Mario spoke about Software Development at ZICER Startup Factory
Every year Zagreb Innovation Centre has their acceleration program called Startup Factory. Mario Mucalo from Intellegens is usually a mentor helping startups with software development (and product and business development in general). This year Mario did a lecture about software development in the startup world for the attendees of the program.
Ask a lot of questions
Mario discussed a fact we at Intellegens stress a lot - software development is much more than just writing the code. It includes understanding what we are developing, who for, what value will that bring etc. Mario’s first part of the lecture was dedicated to questions each startup should ask themselves and their clients to understand both what it is they’re doing and what it is they need to do from that point on.
Mario’s take is that, whenever software development is discussed, you need to know:
Who you’re developing for (who will be your users and who will gain value from the project!)
What is the one core problem your solution is solving
What is the value the solution is going to bring
How have people solved that problem until now (both the good and bad sides of it)
And many others. This is the basics you need to understand when embarking on a software development project.
Develop as little as you can only when you must
In a startup world you’re often working with two premises:
You’re still not sure of your product-market fit and are exploring.
You don’t have a lot of budget.
These two are, of course, a bit contradictory - and this is where the fun of being in a startup lies. Finding ways to validate your ideas against the market while spending as little budget as possible. Mario’s advice was to develop as little as possible (ideally nothing!) to validate your ideas!
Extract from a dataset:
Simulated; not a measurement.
{"formula": "CuZnSn2As4", "space_group": "I-4", "property": "Mössbauer parameters", "of": {"nucleus": "119Sn"}, "method": {"name": "r²SCAN+rVV10", "program": "dft", "known_error": "In our tests its isomer shifts missed 27 measured ones by 0.12 mm/s on average, and its splittings were typically a quarter off, and too large for tin(II)."}, "notes": ["The parameters are for atoms at rest. Velocities are for the γ ray of 23.87 keV. The splitting has the sign of eQVzz, for the excited level's tabulated quadrupole moment Q of −132 mb (Stone, IAEA, INDC(NDS)-0833, 2021). A site's number counts its element's sites in the structure's order.", "The isomer shift is against CaSnO₃ or SnO₂, from the density at the nucleus by a straight line that is fitted to the measured shifts of 27 sites. How well it ranks similar crystals hasn't been tested.", "Spin–orbit coupling is left out, which can move the gradients at and beside Sn. In our tests it moved some heavy elements' by next to nothing, and Bi's in Bi₂Se₃ by over half."], "structure": {"cell": {"a": 5.771, "c": 11.628}, "sites": [["Cu", "2a", 0, 0, 0], ["Zn", "2c", 0, 0.5, 0.25], ["Sn", "2b", 0, 0, 0.5], ["Sn", "2d", 0, 0.5, 0.75], ["As", "8g", 0.2163, 0.2427, 0.1219]], "relaxed_in": "r²SCAN+rVV10", "starting_structure": "a calculated one from the Open Quantum Materials Database"}, "values": {"sites": {"Sn1": {"isomer_shift_mm_per_s": 1.91, "quadrupole_splitting_mm_per_s": 0.03, "Vzz_1e21_V_per_m2": -0.33, "asymmetry": 0, "Vzz_axis": "along c"}, "Sn2": {"isomer_shift_mm_per_s": 1.9, "quadrupole_splitting_mm_per_s": -0.03, "Vzz_1e21_V_per_m2": 0.32, "asymmetry": 0, "Vzz_axis": "along c"}}, "mean_isomer_shift_mm_per_s": 1.9}, "ground_state": {"method": "r²SCAN+rVV10", "program": "dft", "energy_above_hull_meV_per_atom": 33, "magnetic_order": "none"}, "notes_on_the_results": {"notes": ["By Löwdin's projections, Sn1's valence shell holds 1.34 s and 2.23 p electrons, of which the p orbital along the axis of Vzz holds 0.76 electrons, and the two across it 0.74 each on average; Sn2's valence shell holds 1.33 s and 2.23 p electrons, of which the p orbital along the axis of Vzz holds 0.74 electrons, and the two across it 0.74 each on average. These counts move charge from anions to cations, so they compare only between sites with like neighbours, and to about 0.03 electron. In our tests an imbalance of under 0.2 electron followed the gradient poorly. In a few test crystals an s electron was worth about +3.6 mm/s of shift, and a p electron −0.4."]}, "run_times": {"this_property": ["r²SCAN+rVV10 single point with electric field gradients, 2 runs (8 atoms): 21 s (972 k-points) and 40 s (2,000 k-points) on 16 vCPUs (AMD EPYC).", "r²SCAN+rVV10 single point (8 atoms, 432 k-points): 50 s on 4 vCPUs (AMD EPYC).", "Together these used 20 vCPU-minutes."]}}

If not nothing, then try and get away with a clickable demo in e.g. Figma or something.
If you do end up needing to build something, build an MVP. But MVP with the fewest features possible, the bare minimum you need to solve the core problem. (Yes, the core problem you defined while asking the questions we earlier discussed!). In B2B world the MVP is often enough. In B2C world it might need to be switched for MLP - minimum lovable product… but this is a whole new can of worms.
Only after the product-market fit is confirmed should you actually build the whole software solution.
Important parts of software development
Next, Mario covered important parts of software development:
Gathering user / client / stakeholder requirements
Design (UX and UI)
Development
Infrastructure
Documentation
Support
With over 20 years experience in software development Mario brought to the table examples from Intellegens as well as from his earlier experiences with Toptal and Lemax.
QA and beer
The QA section was unofficially held in Burger bar Mrav just outside of ZICER. Best discussions and most creative ideas are born in a casual environment over a beer and this was no exception. Mario was happy to be a part of a group discussing the program, ideas, sharing helpful advice to one another… It is a great experience and definitely a great story to have once one of these startups becomes the next unicorn.